The incident is alleged to have happened in March yet Reed remains employed. After the alleged assault took place, Reed was put on desk duty but could face termination in the near future.
According to the Houston Chronicle the incident unfolded as follows:
A uniformed Reed approached the woman in the 15700 block of Bammel Village Drive and struck up a conversation, according a statement from the sheriff’s office. He told her to put her daughter into her truck, her lawyer said. She said he then called her over to his patrol car, parked a short distance away, and made lewd comments about her body. He then sexually assaulted the woman with his hands, according to the sheriff’s office. Her lawyer said the woman’s daughter used a pad of paper in the car to write a note to her mother, which she held to the window.
Lewis said the girl’s note said something along the lines of, Mommy why is he touching you like that?
The deputy also called himself from the woman’s phone, Lewis said. Later that day, after she left the area, the deputy used the woman’s cell number to send her a lewd photograph and a sexually explicit video of himself, her lawyer said.
After the initial assault, the woman told investigators that she was scared to report it because the man who had just raped her could be the one tasked with investigating it. She got over the fear, however, and did report it, turning in overwhelming evidence in her case.
According to investigators, police verified the photograph on the woman’s phone and gained permission to question her daughter. Reed also programmed in his personal cellphone number under “Officer Kenny Reed” into the woman’s phone.

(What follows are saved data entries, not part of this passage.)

With DFT (r2SCAN), we obtain for La₂Mg₄IrAg (Amm2) a unscreened plasma energy of free electrons of 2.91 eV, a least unscreened plasma energy over polarisations of 1.88 eV, a lowest plasmon of 11.26 eV, a plasmonic quality −ε1/ε2 at 633 nm of 0.27, a sunlight absorbed by an opaque piece of 40 % and a daylight through a 10 nm film of 25 %.

Calculations on Ba2Pd3PtAs4 (P-4m2) with DFT (r2SCAN) yield a unscreened plasma energy of free electrons of 4.15 eV, a least unscreened plasma energy over polarisations of 1.20 eV, a lowest plasmon of 12.68 eV, a plasmonic quality −ε1/ε2 at 633 nm of 0.59, a sunlight absorbed by an opaque piece of 44 % and a daylight through a 10 nm film of 54 %.

With DFT (r2SCAN), we obtain for Ca₃NiPd (P2₁/m) a unscreened plasma energy of free electrons of 2.63 eV, a least unscreened plasma energy over polarisations of 2.42 eV, a lowest plasmon of 7.12 eV, a plasmonic quality −ε1/ε2 at 633 nm of 0.63, a sunlight absorbed by an opaque piece of 40 % and a daylight through a 10 nm film of 41 %.

With DFT (r2SCAN), we obtain for SrIrZn₃ (C2/m) a unscreened plasma energy of free electrons of 3.71 eV, a least unscreened plasma energy over polarisations of 2.05 eV, a lowest plasmon of 12.09 eV, a plasmonic quality −ε1/ε2 at 633 nm of 0.14, a sunlight absorbed by an opaque piece of 43 % and a daylight through a 10 nm film of 32 %.

With DFT (r2SCAN), we obtain for Y₂Pd₉Pt (P4/mmm) a unscreened plasma energy of free electrons of 3.55 eV, a least unscreened plasma energy over polarisations of 2.28 eV, a lowest plasmon of 8.49 eV, a plasmonic quality −ε1/ε2 at 633 nm of 0.01, a sunlight absorbed by an opaque piece of 42 % and a daylight through a 10 nm film of 30 %.

Calculations on Sr₂Pt₃GeSi₄ (P4̄m2) with DFT (r2SCAN) yield a unscreened plasma energy of free electrons of 4.71 eV, a least unscreened plasma energy over polarisations of 2.18 eV, a lowest plasmon of 16.04 eV, a plasmonic quality −ε1/ε2 at 633 nm of 0.47, a sunlight absorbed by an opaque piece of 38 % and a daylight through a 10 nm film of 32 %.

With DFT (r2SCAN), we obtain for Li2Mg2NiRhIn2 (P-4m2) a unscreened plasma energy of free electrons of 6.29 eV, a least unscreened plasma energy over polarisations of 6.04 eV, a lowest plasmon of 12.66 eV, a plasmonic quality −ε1/ε2 at 633 nm of 0.85, a sunlight absorbed by an opaque piece of 31 % and a daylight through a 10 nm film of 43 %.

With DFT (r2SCAN), we obtain for MgZr₆Zn₅ (Immm) a unscreened plasma energy of free electrons of 2.01 eV, a least unscreened plasma energy over polarisations of 1.83 eV, a lowest plasmon of 15.05 eV, a sunlight absorbed by an opaque piece of 44 %, a daylight through a 10 nm film of 18 % and a width of hyperbolic range of 0.00 eV.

The woman also submitted to a rape test kit and her daughter’s note was turned in as evidence as well. According to the Chronicle, the sheriff’s sexual assault unit concluded its investigation and handed the case to District Attorney’s Office on April 28. However, he was not charged until nearly three months later.
According to prosecutors, Reed’s attorney attempted to make a plea deal prior to being charged, saying he would plead guilty to a misdemeanor charge of official oppression in exchange for two years’ probation.

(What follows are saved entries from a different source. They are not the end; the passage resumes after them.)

Computed values

crystal & space group & case & lab value & theory & remark & highest-frequency Γ mode without LO–TO splitting [cm^-1] \\
\hline
rhombohedral Sn$_2$Pb$_3$CGe$_4$ & #160 & - & - & PET-MAD-S 1.6 (machine-learned potential) & without LO-TO splitting & 538 \\
Bh CoPt & - & - & - & MACE-MPA-0 (machine-learned potential) & without LO-TO splitting & 227 \\
trigonal TiSiC$_2$ & #156 & at 12 GPa & - & DFT (PBE) & without LO-TO splitting & 848 \\
ScTaO4 & C2/c & - & - & DFT (PBEsol) & without LO-TO splitting & 804 \\
PtO & P42/mmc & - & highest zone-centre phonon = 657 cm⁻¹ (B1g, highest of Raman-active modes only, Raman scattering) & DFT (PBEsol) & without LO-TO splitting & 629 \\
cubic ordered InAs$_{0.25}$Sb$_{0.75}$ & #215 & - & - & DFT (PBEsol) & without LO-TO splitting & 191 \\
monoclinic ordered W$_{0.25}$Mo$_{0.75}$S$_{1.25}$Se$_{0.75}$ & #6 & +4.5% shear strain between [010] and [001] & - & GFN1-xTB (tight binding) & doubtful: it relaxed to a cell whose proportions differ from the given one's by over 8%; without LO-TO splitting & 404 \\
β-carborundum & - & at 10 GPa & SiC (3C (zinc blende), F-43m) at ambient pressure: highest zone-centre phonon = 797.5 cm⁻¹ (292 K, FTIR reflectance) & PW91 & without LO-TO splitting & 813 \\
low cristobalite (silicon(IV) oxide) & - & - & highest zone-centre phonon = 1196 cm⁻¹ (powder, infrared spectroscopy) & DFT (PBE) & without LO-TO splitting & 1173 \\
Cu6GaSi & Pmm2 & - & - & PET-OMAD-S (machine-learned potential) & without LO-TO splitting & 283 \\
carbon & - & 2D form & - & DFT (PBEsol) & without LO-TO splitting & 1590 \\
delafossite CuAlO2 & R-3m & -2.4% biaxial strain in the (0001) plane & unstrained CuAlO2 (delafossite 3R, R-3m): highest zone-centre phonon = 773 cm⁻¹ (powder, 300 K, Raman spectroscopy) & DFT (PBE) & without LO-TO splitting & 746 \\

With PW91, we obtain for a 2D form of WSe2 (keeping the TiSe2 lattice) a DOS near EF (about ±0.2 eV) of 0.397 states/eV per atom. Calculations on Pb3ZnS4 (R-3m, rhombohedral) with PET-MAD-S 1.6 (machine-learned potential) (remark: without LO-TO splitting) yield a maximum zone-center phonon frequency (no LO-TO splitting) of 264 cm-1. With DFT-HSE06, we obtain for a 2D form of SnSe a theoretical minimum direct band gap of 1.160 eV. With DFT-PBEsol, we obtain for a 2D form of PbBi2Se4 (+1% in-plane uniaxial strain perpendicular to the shortest lattice vector) an electron affinity χ of 5.15 eV. With DFT-r2SCAN, we obtain for ScCu2GaO4 (P-3m1) an enthalpy of formation of -2.02 eV per atom. Calculations on MgZr (R-3m, rhombohedral) with DFT-r2SCAN yield a ρ_calc of 4.283 g/cc, an average nearest-neighbor distance of 3.068 angstrom, a unit cell dimension a of 3.068 angstrom, a lattice constant c of 16.48 angstrom and an average nearest-neighbor distance at the 12-coordinate Zr site of 3.169 angstrom. Calculations on RbAu5 (P6/mmm, hexagonal) with revPBE yield a DOS near EF (about ±0.2 eV) of 0.223 states/eV per atom. With DFT-r2SCAN, we obtain for CuCrO2 (C2/m, monoclinic) a reciprocal of the direction-averaged inverse hole effective mass of 1.537 m_e and a max. atomic spin moment ms of 2.808 μ_B. Experimentally, CuCrO2 (R-3m) has an ordered moment of 2.8 μB (single crystal, for Cr, 5 K, neutron diffraction). With WC, we obtain for BaFeF4 (Cmc21) (no spin) an atomic volume of 13.8 Å^3/atom. Experiment gives BaFeF4 (Cmc21) a volume of 15.33 Å³/atom (diffraction). With DFT-PBE, we obtain for CrTiTaN3 (P3m1, trigonal) (remark: doubtful) a theoretical E_gap of 0.00 eV. Calculations on VW2Si6 (C2/m, monoclinic) with DFT-PBEsol yield an enthalpy of formation of -0.48 eV per atom. With WC, we obtain for layered LiTiO2 (+1.6% uniaxial deformation along [1-100]) a total density of states (TDOS) at EF of 0.397 states/eV per atom and an average Fermi velocity of 4.304 10⁵ m/s.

The evidence was apparently so overwhelming, however, that the DA is pursuing a charge of felony sexual assault, which carries a sentence of 20 years.
Since Reed was on duty at the time of the alleged assault, the woman is also filing a civil lawsuit against the department, claiming that Reed engaged in an Fourth Amendment violation of the woman’s privacy.
Sadly, as TFTP reports on a regular basis, this woman’s case is anything but isolated. What’s more, despite the massive number of officers accused, charged, and convicted of sexual misconduct, very few spend time behind bars. Many of the officers even admit to the conduct but beat the charges based on ridiculous loopholes.
In a sample of 158 police officers who’ve been charged with sexual assault, sexual battery, or unlawful sexual contact with somebody under their control, at least 26 have been acquitted or had charges dropped based on the consent defense, according to a Buzzfeed review of a Buffalo News database of more than 700 law enforcement officers accused of sexual misconduct.
These numbers are indeed startling.
“Cultural shifts happen, but what we need to see is a policy shift,” said Terra Burns, an advocate in Alaska who has worked to expand police sexual assault laws. “There’s a long entrenched history of institutionalized rape culture that has to change.”
Indeed, one need only browse through our archives to see the brutal reality that is police sexual misconduct. Arguably, the reason it is so pervasive is the fact that they can get away with it with little to no consequences.
Unfortunately, while the actual laws written in the United States against rape appear harsh, at first glance, in reality the cops, the prosecutors, the judges, and eventually juries go soft on sexual predators, especially predators who wear a badge.